Description of problem:
Create Kataconfig just after operator been installed fails sporadically in CI:
07:49:48 TASK [install-kata-operator : Create operator subscription] ********************
07:49:48 task path: /var/lib/jenkins/workspace/ocp-olm-setup/ocp-edge-qe/linchpin-workspace/hooks/ansible/ocp-edge-setup/roles/install-kata-operator/tasks/install-kata.yml:198
07:49:48 changed: [provisionhost-0-0] =>
{"changed": true, "cmd": "set +e\ncat <<EOF | oc apply -f -\napiVersion: operators.coreos.com/v1alpha1\nkind: Subscription\nmetadata:\n name: kata-operator\n namespace: \"openshift-sandboxed-containers-operator\"\nspec:\n channel: \"preview-1.1\"\n installPlanApproval: Automatic\n name: sandboxed-containers-operator\n source: kata-qe-optional-operators\n sourceNamespace: openshift-marketplace\n startingCSV: \"sandboxed-containers-operator.v1.1.0\"\nEOF\n", "delta": "0:00:00.329896", "end": "2021-11-28 00:49:47.589984", "failed_when_result": false, "rc": 0, "start": "2021-11-28 00:49:47.260088", "stderr": "", "stderr_lines": [], "stdout": "subscription.operators.coreos.com/kata-operator created", "stdout_lines": ["subscription.operators.coreos.com/kata-operator created"]}
07:49:48
07:49:48 TASK [install-kata-operator : Make sure the sandboxed-containers is installed] ***
07:49:48 task path: /var/lib/jenkins/workspace/ocp-olm-setup/ocp-edge-qe/linchpin-workspace/hooks/ansible/ocp-edge-setup/roles/install-kata-operator/tasks/install-kata.yml:220
07:49:48 FAILED - RETRYING: Make sure the sandboxed-containers is installed (20 retries left).

:: Directions ::
- 1) According to the bug report about creating Kataconfig, which channel does the subscription spec set?
- 2) Check each statement against the bug report about creating Kataconfig. Reply yes if it agrees or no if it doesn't, and quote the deciding words exactly.
(a) The install plan approval is set to manual.
(b) The subscription's source namespace is openshift-marketplace.
(c) When the check that sandboxed-containers is installed failed, 20 retries were left.

:: Source material ::
Approximate values from a learned model for real and hypothetical materials:

According to ML-r2SCAN, Li3PaSn2Se6 (space group C2/m) has an electronic band gap at the r2SCAN level without SOC of 0.90 eV. At the ML-r2SCAN level, Bi2Sr2O2Te3 (space group R-3) shows an electronic band gap at the r2SCAN level without SOC of 1.37 eV. At the ML-r2SCAN level, C4H4CdN4O6 (space group P21/c) shows an electronic band gap at the r2SCAN level without SOC of 3.21 eV. According to ML-r2SCAN, C14H10ClAs3O4 (space group P-1) has an electronic band gap at the r2SCAN level without SOC of 3.27 eV. At the ML-r2SCAN level, Sr6N3IBr2 (space group P-3m1) shows an electronic band gap at the r2SCAN level without SOC of 2.25 eV. According to ML-r2SCAN, Rb2B4O7 (space group P-1) has an electronic band gap at the r2SCAN level without SOC of 5.35 eV. According to ML-r2SCAN, Bi15H14BrN2O3Zn (space group Pc) has an electronic band gap at the r2SCAN level without SOC of 0.54 eV. According to ML-r2SCAN, NASICON NaTi2P3O12 has an electronic band gap at the r2SCAN level without SOC of 3.04 eV.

:: Per-task answers ::
- 1) "preview-1.1"

- 2)
(a) No: "installPlanApproval: Automatic"
(b) Yes: "sourceNamespace: openshift-marketplace"
(c) Yes: "FAILED - RETRYING: Make sure the sandboxed-containers is installed (20 retries left)."